The result is code that appears to work in normal use but fails to enforce a security boundary, validate input correctly, or protect sensitive data as intended.
03Real-World Impact
Depending on what functionality is missing or wrong, the consequences can range from minor to severe. An authentication system might fail to enforce multi-factor authentication on sensitive operations. A permission check might be skipped in one code path, allowing unauthorized access. A data sanitization routine might be incomplete, leaving some inputs unfiltered. These gaps often go unnoticed until an attacker or security researcher specifically tests the boundary condition that the specification intended to protect.
04Vulnerable & Fixed Patterns
Vulnerable pattern
# Specification: "All user input must be validated against a whitelist of allowed characters."
def process_username(user_input):
# Developer implements only a partial check
if len(user_input) > 0:
return user_input.lower()
return None
# The function runs without error, but does not enforce the whitelist.
# An attacker can pass special characters that the spec forbade.
Why it's vulnerable: The code implements length validation but omits the character whitelist check that the specification required. The function appears to work but does not fulfill the security requirement.
Fixed pattern
import re
def process_username(user_input):
# Specification: "Only alphanumeric characters and underscores allowed."

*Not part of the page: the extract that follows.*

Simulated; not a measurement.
{"formula": "NaBiGeS3", "space_group": "P2_1/m", "property": "relaxed structure and formation energy", "method": {"name": "r²SCAN+rVV10", "program": "dft", "known_error": "On layered crystals in our tests, it missed measured formation enthalpies by 0.08 eV per atom and volumes by 1.9% on average. Its competing phases and elements may have used any of our builds. Put on one zero, their energies agreed within 0.13 meV per atom in nine of ten, but about one magnetic run in fifty ended in another state."}, "notes": ["A learned potential took the relaxation's first steps, and DFT finished it. No distortion of lower symmetry was looked for, except any that an order of spins or orbitals brings, so the crystal may be unstable against one.", "The values with spin–orbit coupling rest on a further run, with no atom moved. All the others leave it out. In our tests on four compounds of Pb, formation energies lay 0.12 eV per atom below measured enthalpies on average without the coupling, and 0.03 below with it.", "The hull is built from a list of measured and predicted phases of these elements, in the same method. Most of those were relaxed by a learned potential and then loosely by DFT, which in a few left the potential's cell as it was.", "Without spin–orbit coupling, which lowers free atoms of Tl, Pb, Bi and Po, the cohesive energy is too high.", "A label such as S1 counts that element's sites, in the structure's order.", "Our list of phases has no other structure of this formula, so none was compared.", "Without spin–orbit coupling, the gap in r²SCAN+rVV10 of a compound of Pb, Bi or Po can be far wider than the real one, as it is in PbTe and Bi₂Te₃.", "With spin–orbit coupling a gap in r²SCAN+rVV10 is usually too narrow, so it needn't be nearer the real one than the gap without."], "structure": {"cell": {"a": 7.192, "b": 3.848, "c": 11.373, "beta": 105.83}, "sites": [["Na", "2e", 0.223, 0.25, 0.2566], ["Bi", "2e", 0.6434, 0.25, 0.153], ["Ge", "2e", 0.1489, 0.25, 0.5606], ["S", "2e", 0.0593, 0.25, 0.7424], ["S", "2e", 0.622, 0.25, 0.3906], ["S", "2e", 0.6386, 0.25, 0.8952]], "relaxed_in": "r²SCAN+rVV10", "before_relaxation": {"source": "a calculated one from the Alexandria database", "space_group": "P2_1/m", "cell": {"a": 7.312, "b": 3.894, "c": 11.865, "beta": 107.01}, "sites": [["Na", "2e", 0.2227, 0.25, 0.2467], ["Bi", "2e", 0.6459, 0.25, 0.151], ["Ge", "2e", 0.148, 0.25, 0.5686], ["S", "2e", 0.0562, 0.25, 0.7436], ["S", "2e", 0.6235, 0.25, 0.3789], ["S", "2e", 0.6333, 0.25, 0.8992]]}}, "values": {"formation_energy_eV_per_atom": -0.617, "energy_above_hull_meV_per_atom": 82, "cohesive_energy_eV_per_atom": 3.45, "band_gap_eV": 1.23, "gap_is_direct": false, "least_direct_gap_eV": 1.52, "density_g_per_cm3": 4.4, "volume_Å3_per_atom": 25.23, "magnetic_order": "none", "formation_energy_with_spin_orbit_eV_per_atom": -0.56, "band_gap_with_spin_orbit_eV": 0.97, "least_direct_gap_with_spin_orbit_eV": 1.23, "dimensions_of_bonding": 2, "is_polar": false, "nearest_neighbours_Å": {"Ge–S": 2.33, "Bi–S": 2.74, "Na–S": 2.8}, "neighbours": {"Na": "5 S (2 at 2.80, 1 at 2.86 and 2 at 2.93 Å)", "Bi": "6 S at 2.74 to 2.92 Å [BiS₆ octahedron, angles 80 to 103°]", "Ge": "3 S (1 at 2.33 and 2 at 2.50 Å) [GeS₃ trigonal pyramid]", "S1": "1 Ge at 2.33 Å, 2 Na at 2.80 Å and 2 Bi at 2.88 Å", "S2": "2 Ge at 2.50 Å (101° apart), 1 Bi at 2.75 Å and 1 Na at 2.86 Å", "S3": "3 Bi (2 at 2.74 and 1 at 2.92 Å) and 2 Na at 2.93 Å"}, "shortest_distances_of_other_pairs_Å": {"Ge–Ge": 2.93, "Na–Bi": 3.53, "Na–Ge": 3.64, "Bi–Ge": 3.73, "Na–Na": 3.85, "Bi–Bi": 3.85}, "lowest_mixture_of_other_formulas": [{"formula": "Na2Ge2S5", "space_group": "Pna2_1", "share_of_atoms": 0.375, "formation_energy_eV_per_atom": -0.816, "structure_is_by_analogy": true}, {"formula": "NaBiS2", "space_group": "R-3m", "share_of_atoms": 0.333, "formation_energy_eV_per_atom": -0.894, "structure_is_from": "the Materials Project"}, {"formula": "Bi2S3", "space_group": "Pnma", "share_of_atoms": 0.208, "formation_energy_eV_per_atom": -0.454, "structure_is_from": "the Materials Project"}, {"formula": "Ge", "share_of_atoms": 0.083}], "energy_above_that_mixture_meV_per_atom": 82}, "notes_on_the_results": {"notes": ["Through its 5 S, Na shares a face with 1 Bi, edges with 2 Na and 1 Bi, and corners with 6 Bi and 4 Ge. Through its 6 S, Bi shares a face with 1 Na, edges with 1 Na, 4 Bi and 2 Ge, and corners with 6 Na. Through its 3 S, Ge shares edges with 2 Bi, and corners with 4 Na and 2 Ge (Ge–S–Ge 101°).", "The strongest bonds, judged by their lengths, form layers, and the shortest contact between those is Ge–Ge at 2.93 Å.", "The formation energy is relative to bcc Na, rhombohedral Bi, diamond Ge and orthorhombic S₈.", "The Na₂Ge₂S₅ in the mixture lies 11 meV per atom below a measured form, which is in space group Cmcm (COD 1538474).", "No moments survive from a start with parallel spins.", "The band gap is indirect, from a point near k = (0.02, 0.14, −0.5) to a point near k = (0.14, 0, −0.32). At their nearest, the two edges' k-points lie 0.28 Å⁻¹ apart. The least direct gap lies at a point near k = (0.03, 0, −0.15). Here k is in the reciprocal axes of the conventional cell."]}, "run_times": {"relaxation_and_ground_state": ["The learned potential PET-MAD, first guess at the structure, which DFT may not use (12 atoms): 20 s on 4 vCPUs (AMD EPYC).", "r²SCAN+rVV10 single point, 2 runs (12 atoms): 10 s (24 k-points) and 28 s (36 k-points, spin-polarised) on 4 vCPUs (Intel Xeon).", "r²SCAN+rVV10 relaxation, 2 runs (12 atoms): 18 s (144 k-points, 6 steps) and 20 s (36 k-points, 13 steps) on 16 vCPUs (Intel Xeon).", "r²SCAN+rVV10 single point with band energies, 3 runs (12 atoms, 36 k-points): from 7 s (bands at 47 k-points) to 21 s (bands at 93 k-points) on 16 vCPUs (Intel Xeon), summing to 40 s.", "r²SCAN+rVV10 single point with band energies, 2 runs (12 atoms, 36 k-points, bands at 10 k-points): 14 to 17 s each on 4 vCPUs (Intel Xeon).", "r²SCAN+rVV10+SOC single point with band energies, 2 runs (12 atoms, 24 k-points): 9 s (bands at 16 k-points) and 15 s (with a search for the band edges over many further k-points) on 16 vCPUs.", "Together these used 33 vCPU-minutes."]}}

allowed_pattern = r'^[a-zA-Z0-9_]+$'
if not user_input or not re.match(allowed_pattern, user_input):
raise ValueError("Username contains invalid characters")
return user_input.lower()
Vulnerable pattern
<?php
// Specification: "Admin actions require both password and security token verification."
function delete_user($user_id, $password) {
if (verify_password($password)) {
// Developer forgot to check the security token
delete_from_database($user_id);
return true;
}
return false;
}
Why it's vulnerable: The function implements password verification but omits the security token check specified in the design. An attacker who knows the password can bypass the intended two-factor protection.
Fixed pattern
<?php
// Specification: "Admin actions require both password and security token verification."
function delete_user($user_id, $password, $token) {
if (!verify_password($password)) {
return false;
}
if (!verify_csrf_token($token)) {
return false;
}
delete_from_database($user_id);
return true;
}
05Prevention Checklist
Document security requirements explicitly. Write specifications that name every security control, validation rule, and error condition. Use checklists or acceptance criteria tied to each requirement.
Review code against the specification. Before merging, verify that the implementation covers every point in the design—not just the happy path.
Test edge cases and error conditions. Automated tests should verify that security controls work when input is invalid, missing, or malicious, not just when it is well-formed.
Use code review and threat modeling. Have a second person review security-critical code and ask: "Does this do what the spec says it should do?"
Maintain a traceability matrix. Map each security requirement to the code that implements it, so gaps are visible.
Automate compliance checks where possible. Use linters, type checkers, or custom rules to flag missing validations or incomplete implementations.
06Signs You May Already Be Affected
Look for discrepancies between your documented security design and what the code actually does. This might appear as security controls that work in some code paths but not others, or features that pass basic testing but fail under unusual input. Review your security incident logs and penetration test reports for findings that mention "missing validation" or "incomplete implementation"—these often point to this class of weakness.